Child support & maintenance. Determining which parent will get physical custody of the children following a divorce may be one of the most difficult parts of any divorce arrangement. Equally important is the debate you’ll have to have about the cost of your child’s wellbeing. Both spouses have an obligation to financially support any children produced by the marriage. Children can be expensive, and it’s important to know that you won’t have to bear the expenses of feeding, dressing, housing, and caring for them by yourself.

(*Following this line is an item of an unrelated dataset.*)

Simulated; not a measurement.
{"material": "amorphous Sc₀.₆Ca₀.₄O₁.₃ on GaN", "family": "amorphous insulators on GaN and silicon carbide", "design": {"channel": "GaN", "host": "Sc", "guest": "Ca", "share": 0.4, "nitrogen": 0}, "what": "one cell of amorphous Sc₀.₆Ca₀.₄O₁.₃", "formula": "Ca19Sc28O61", "method": "Quenched from the melt with the learned potential PET-MAD, which also gave the vibrations, and relaxed with its cell in r²SCAN (our DFT code). The gap with vibrations is from one snapshot, so its difference from the gap at rest is noisy. A gap is at Γ. It passes over one filled level for every 20 anions, and up to as many empty ones that are spread over fewer than ten atoms. The optical permittivity is from r²SCAN in VASP.", "check_against_measurements": {"summary": "Barriers for holes were compared with 18 photoemission values from three groups, mostly of simple oxides on GaN. A change of insulator within one group's values was 0.63 eV off, against 1.03 eV for predicting no change, but among the metal oxides alone it was hardly better than predicting no change. Barriers for electrons failed the same check (1.6 eV off, no better than no change), and oxynitrides, the interface's own dipole and the other properties are unchecked.", "properties": {"barrier for holes": {"bar": "missed, with an error in a change of 0.63 eV, where 0.5 was allowed and predicting no change gives 1.03", "least_change_taken_as_resolved": "0.65 eV"}}, "failed": {"barrier for electrons": "an error in a change of 1.63 eV, against a bar of 0.50 and 1.60 for predicting no change"}}, "known_limit": "Against 12 measured cases on GaN and SiC, ten of this method's conduction edges were within about 0.8 eV, as often high as low. MgO's was about 3 eV too low, and that of an oxide of Al and Ti 1.5 eV too high. So a change in the barrier for electrons between insulators was no better than predicting none.", "caveats": ["By our own rule, a cell is partly crystallised if its cations' strongest Bragg peak is over half a perfect crystal's. Glassy ones have 0.15 to 0.4 of it, and some lie between.", "The hybrid's gaps of these glasses can miss those of real films by about 2 eV either way. Silica's is 9.9 eV against a measured 8.9 (Afanas'ev and Stesmans, 2000), and MgO's barriers on GaN are 2.3 eV for holes and 0.1 for electrons, against a measured 1.2 and 2.8 (Supardan and colleagues, 2019)."], "quench_ps": 13.8, "partly_crystallised": false, "gap_ev": {"r2scan": 4.118, "hse06": 5.128, "dielectric_dependent_pbe0": 6.117, "dielectric_dependent_pbe0_with_vibrations": 5.748}, "cations": {"Ca": {"anions_around": 5.579, "median_bond_angstrom": 2.358}, "Sc": {"anions_around": 5.214, "median_bond_angstrom": 2.079}}, "largest_force_left_ev_angstrom": 0.044, "structure_from_learned_potential": {"lattice_angstrom": [[11.623, 0.0, 0.0], [0.0, 11.623, 0.0], [0.0, 0.0, 11.623]], "sites_fractional": [["Ca", 0.0977, 0.1352, 0.9688], ["O", 0.6073, 0.6805, 0.3823], ["O", 0.093, 0.14, 0.7759], ["Ca", 0.2623, 0.2232, 0.71], ["Sc", 0.8295, 0.9489, 0.0973], ["O", 0.9549, 0.9942, 0.9865], ["O", 0.0028, 0.4027, 0.7524], ["Sc", 0.7012, 0.0603, 0.3185], ["O", 0.7294, 0.7079, 0.6002], ["O", 0.7695, 0.9741, 0.637], ["O", 0.8337, 0.1811, 0.7572], ["O", 0.2923, 0.3401, 0.8604], ["O", 0.8358, 0.1002, 0.4171], ["O", 0.5831, 0.961, 0.3975], ["Sc", 0.6045, 0.8568, 0.9794], ["Ca", 0.1732, 0.8233, 0.2863], ["Sc", 0.6156, 0.6301, 0.7156], ["O", 0.8944, 0.3965, 0.2634], ["Ca", 0.3277, 0.8923, 0.5365], ["Sc", 0.1522, 0.9726, 0.7429], ["O", 1.0, 0.2776, 0.043], ["Ca", 0.5663, 0.0951, 0.7827], ["Sc", 0.9781, 0.5363, 0.6463], ["Sc", 0.2744, 0.4935, 0.9256], ["Sc", 0.7903, 0.4964, 0.1571], ["Sc", 0.4574, 0.2921, 0.271], ["O", 0.429, 0.4265, 0.3717], ["Sc", 0.2731, 0.6322, 0.6606], ["O", 0.9239, 0.6471, 0.7607], ["O", 0.7643, 0.8867, 0.2624], ["O", 0.1927, 0.9578, 0.9108], ["O", 0.5838, 0.1973, 0.3377], ["Ca", 0.4254, 0.8312, 0.774], ["Ca", 0.4348, 0.6199, 0.433], ["O", 0.7516, 0.7983, 0.0538], ["Sc", 0.6639, 0.7225, 0.2194], ["O", 0.6428, 0.5751, 0.1139], ["O", 0.8657, 0.2894, 0.5708], ["O", 0.7766, 0.1055, 0.1634], ["Sc", 0.0736, 0.6335, 0.0894], ["Ca", 0.3897, 0.7038, 0.0755], ["O", 0.8989, 0.5448, 0.4936], ["Ca", 0.9694, 0.286, 0.416], ["Ca", 0.9823, 0.4272, 0.9388], ["Sc", 0.8823, 0.2505, 0.1569], ["Sc", 0.4585, 0.9131, 0.2899], ["O", 0.677, 0.0095, 0.9453], ["Ca", 0.1438, 0.3278, 0.179], ["O", 0.2796, 0.2497, 0.312], ["O", 0.1166, 0.4315, 0.3589], ["Sc", 0.3392, 0.9958, 0.0081], ["Sc", 0.224, 0.1318, 0.4711], ["Ca", 0.8083, 0.6683, 0.9199], ["O", 0.4298, 0.0375, 0.1616], ["Sc", 0.7272, 0.5937, 0.4749], ["O", 0.2399, 0.0448, 0.6136], ["O", 0.6163, 0.2116, 0.6233], ["O", 0.0265, 0.7403, 0.9572], ["O", 0.105, 0.6421, 0.6204], ["O", 0.4287, 0.5346, 0.98], ["O", 0.2615, 0.1891, 0.0729], ["O", 0.6392, 0.4966, 0.5925], ["O", 0.1192, 0.2575, 0.5447], ["O", 0.9643, 0.8611, 0.4236], ["O", 0.6192, 0.7668, 0.8316], ["O", 0.041, 0.6681, 0.2612], ["O", 0.2197, 0.6126, 0.8217], ["O", 0.0085, 0.1796, 0.2568], ["O", 0.9826, 0.8986, 0.1895], ["O", 0.6733, 0.5204, 0.8474], ["Sc", 0.9863, 0.2493, 0.6887], ["O", 0.5676, 0.2896, 0.8894], ["Sc", 0.2598, 0.3811, 0.4476], ["Sc", 0.5834, 0.4527, 0.9899], ["Sc", 0.7732, 0.1428, 0.5868], ["O", 0.3514, 0.7879, 0.3657], ["O", 0.3563, 0.0308, 0.3862], ["Sc", 0.0775, 0.7288, 0.7889], ["Sc", 0.9782, 0.5316, 0.3428], ["O", 0.3548, 0.2482, 0.538], ["O", 0.0064, 0.8847, 0.7407], ["O", 0.5294, 0.8082, 0.1627], ["O", 0.4546, 0.6857, 0.6432], ["O", 0.4853, 0.9646, 0.6455], ["O", 0.749, 0.3496, 0.0722], ["O", 0.1493, 0.4842, 0.0456], ["Ca", 0.7091, 0.3484, 0.7459], ["Ca", 0.6252, 0.8643, 0.5592], ["O", 0.8109, 0.6254, 0.2933], ["O", 0.3157, 0.5002, 0.5589], ["Sc", 0.3932, 0.254, 0.9667], ["O", 0.204, 0.741, 0.1071], ["Ca", 0.5034, 0.3708, 0.5497], ["O", 0.907, 0.5602, 0.0537], ["Ca", 0.8531, 0.0019, 0.8181], ["Ca", 0.4942, 0.1075, 0.5006], ["Sc", 0.0909, 0.884, 0.0341], ["Ca", 0.8968, 0.8193, 0.5987], ["O", 0.3992, 0.1048, 0.8834], ["O", 0.2401, 0.815, 0.6996], ["O", 0.4908, 0.3182, 0.1051], ["O", 0.428, 0.8578, 0.9615], ["Ca", 0.6374, 0.186, 0.0483], ["Sc", 0.273, 0.0898, 0.2305], ["O", 0.1407, 0.0214, 0.3657], ["Sc", 0.9778, 0.0218, 0.3292], ["Sc", 0.9032, 0.7812, 0.2935], ["O", 0.2098, 0.9642, 0.1365]]}, "structure_after_r2scan": {"lattice_angstrom": [[11.488, 0.042, 0.44], [0.042, 11.752, 0.157], [0.44, 0.157, 11.539]], "sites_fractional": [["Ca", 0.0942, 0.1425, 0.9781], ["O", 0.6082, 0.6931, 0.394], ["O", 0.0853, 0.1503, 0.7793], ["Ca", 0.2568, 0.2472, 0.7053], ["Sc", 0.8275, 0.9441, 0.0953], ["O", 0.9628, 0.9956, 0.9876], ["O", 0.9663, 0.4124, 0.7396], ["Sc", 0.6883, 0.0683, 0.3136], ["O", 0.7276, 0.7049, 0.6034], ["O", 0.7641, 0.9717, 0.6448], ["O", 0.8231, 0.1816, 0.7499], ["O", 0.2942, 0.3403, 0.8639], ["O", 0.8254, 0.0893, 0.4045], ["O", 0.5678, 0.9653, 0.3944], ["Sc", 0.6058, 0.8533, 0.9839], ["Ca", 0.171, 0.7982, 0.2964], ["Sc", 0.6091, 0.6248, 0.7218], ["O", 0.8947, 0.3853, 0.2593], ["Ca", 0.3243, 0.8869, 0.5488], ["Sc", 0.1565, 0.9869, 0.7579], ["O", 0.9991, 0.2972, 0.0268], ["Ca", 0.5909, 0.0588, 0.7696], ["Sc", 0.9759, 0.5572, 0.644], ["Sc", 0.2854, 0.4969, 0.9182], ["Sc", 0.7914, 0.4923, 0.1552], ["Sc", 0.4504, 0.289, 0.269], ["O", 0.4307, 0.4296, 0.3599], ["Sc", 0.2628, 0.6328, 0.6601], ["O", 0.9184, 0.6653, 0.7634], ["O", 0.76, 0.8774, 0.2653], ["O", 0.2068, 0.979, 0.9219], ["O", 0.5784, 0.207, 0.3499], ["Ca", 0.4211, 0.8187, 0.7875], ["Ca", 0.4359, 0.6141, 0.4389], ["O", 0.7525, 0.7949, 0.0553], ["Sc", 0.6664, 0.7239, 0.2194], ["O", 0.6478, 0.578, 0.1093], ["O", 0.8793, 0.2725, 0.5489], ["O", 0.7682, 0.1039, 0.1547], ["Sc", 0.0769, 0.6349, 0.0864], ["Ca", 0.3975, 0.6957, 0.085], ["O", 0.9, 0.5548, 0.4956], ["Ca", 0.9993, 0.26, 0.3981], ["Ca", 0.0126, 0.4476, 0.9179], ["Sc", 0.8785, 0.252, 0.146], ["Sc", 0.4478, 0.9123, 0.293], ["O", 0.6912, 0.9997, 0.9454], ["Ca", 0.1461, 0.3306, 0.1655], ["O", 0.2759, 0.2494, 0.3144], ["O", 0.115, 0.4239, 0.3495], ["Sc", 0.3491, 0.0031, 0.0205], ["Sc", 0.2287, 0.1399, 0.4833], ["Ca", 0.791, 0.6573, 0.9232], ["O", 0.4295, 0.0438, 0.1733], ["Sc", 0.7262, 0.5958, 0.4766], ["O", 0.2609, 0.0555, 0.6293], ["O", 0.6166, 0.1951, 0.6155], ["O", 0.0424, 0.7522, 0.961], ["O", 0.1013, 0.671, 0.6127], ["O", 0.4354, 0.5436, 0.9688], ["O", 0.2633, 0.1811, 0.0738], ["O", 0.6321, 0.4905, 0.5865], ["O", 0.1303, 0.2755, 0.5536], ["O", 0.9679, 0.8565, 0.4186], ["O", 0.6145, 0.7564, 0.8414], ["O", 0.0357, 0.6591, 0.2603], ["O", 0.1852, 0.5838, 0.8137], ["O", 0.0105, 0.164, 0.2188], ["O", 0.9793, 0.8908, 0.1874], ["O", 0.6781, 0.5183, 0.842], ["Sc", 0.9794, 0.2575, 0.6826], ["O", 0.5736, 0.3057, 0.8898], ["Sc", 0.2585, 0.3869, 0.4455], ["Sc", 0.5878, 0.4501, 0.9924], ["Sc", 0.7786, 0.1356, 0.5796], ["O", 0.3452, 0.7824, 0.3793], ["O", 0.3348, 0.0231, 0.3942], ["Sc", 0.0725, 0.7426, 0.7884], ["Sc", 0.9715, 0.5178, 0.34], ["O", 0.3642, 0.2575, 0.5307], ["O", 0.0115, 0.8996, 0.7371], ["O", 0.5276, 0.806, 0.1682], ["O", 0.4444, 0.672, 0.659], ["O", 0.4885, 0.9449, 0.6482], ["O", 0.739, 0.3499, 0.077], ["O", 0.164, 0.4894, 0.0489], ["Ca", 0.7067, 0.3506, 0.74], ["Ca", 0.6318, 0.8583, 0.5408], ["O", 0.8057, 0.6148, 0.2914], ["O", 0.2906, 0.5128, 0.5473], ["Sc", 0.4036, 0.256, 0.963], ["O", 0.2096, 0.7377, 0.1101], ["Ca", 0.5427, 0.3439, 0.5058], ["O", 0.9138, 0.5589, 0.0462], ["Ca", 0.8662, 0.0118, 0.8214], ["Ca", 0.48, 0.0964, 0.516], ["Sc", 0.1017, 0.8869, 0.0436], ["Ca", 0.8983, 0.8229, 0.6076], ["O", 0.4476, 0.1033, 0.9092], ["O", 0.2378, 0.8155, 0.7216], ["O", 0.4825, 0.3196, 0.1018], ["O", 0.4287, 0.8588, 0.973], ["Ca", 0.6383, 0.1794, 0.0293], ["Sc", 0.2593, 0.092, 0.2394], ["O", 0.1043, 0.0752, 0.3975], ["Sc", 0.972, 0.0166, 0.3218], ["Sc", 0.9004, 0.7747, 0.2973], ["O", 0.2097, 0.9552, 0.1631]]}, "run_times": ["r²SCAN and HSE06 on the channel's crystal in our DFT code (4 atoms): 11 s on 16 vCPUs (Intel Xeon).", "melt, quench and vibrations of the glass with PET-MAD, 6 runs (108 atoms): 1,747 to 2,456 s each on 4 vCPUs (AMD EPYC).", "r²SCAN relaxation of the glass in our DFT code, 6 runs (108 atoms): 150 to 743 s each on 16 vCPUs (AMD EPYC, Intel Xeon).", "levels of the glass in our DFT code, once with HSE06 and twice with dielectric-dependent PBE0, 6 runs (108 atoms): 341 to 473 s each on 16 vCPUs (AMD EPYC, Intel Xeon).", "melt and quench of the insulator on the channel with PET-MAD, 10 runs (292 atoms): 1,396 to 2,724 s each on 16 vCPUs (AMD EPYC).", "r²SCAN relaxation of the stack in our DFT code, 10 runs (382 atoms): 433 to 1,124 s each on 16 vCPUs (Intel Xeon)."]}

This obligation is expressed through child support, which ensures that even the non-custodial parent is paying his or her share. While the basic concept of child support payments is familiar to virtually everyone, child support payments are a legal concept and therefore have many elements that may not be immediately familiar to people who don’t have a background in the legal field. If you’re going through a divorce and you’re concerned about the future of your children, it might be helpful to familiarize yourself with the following key terms:
Child support/maintenance. Child Support payments are an important part of ensuring that a child is cared for, and is a legal term. Payments must meet a number of criteria in order to be considered support payments; the payments must be defined in the divorce documents as “child support payments,” they must be cash, and they must go to pay for the support of the child or children.
Obligor. The obligor is the person who is legally required to make the payments.
Obligee. The obligee is the one being paid the payments. He or she is legally required to use this money towards caring for the children, and there are limitations on what the money can be used for.
“Dead-beat.” The term “dead-beat” refers to an obligor who has lapsed on his or her support payments.
Changed circumstances. A changed circumstances document is necessary if the obligor can no longer pay the required amount of money.
Parenting plan/Custody arrangement. This document serves as a legal agreement establishing custody and visitation arrangements following a divorce. This arrangement serves to prevent future arguments, disagreements, and litigation.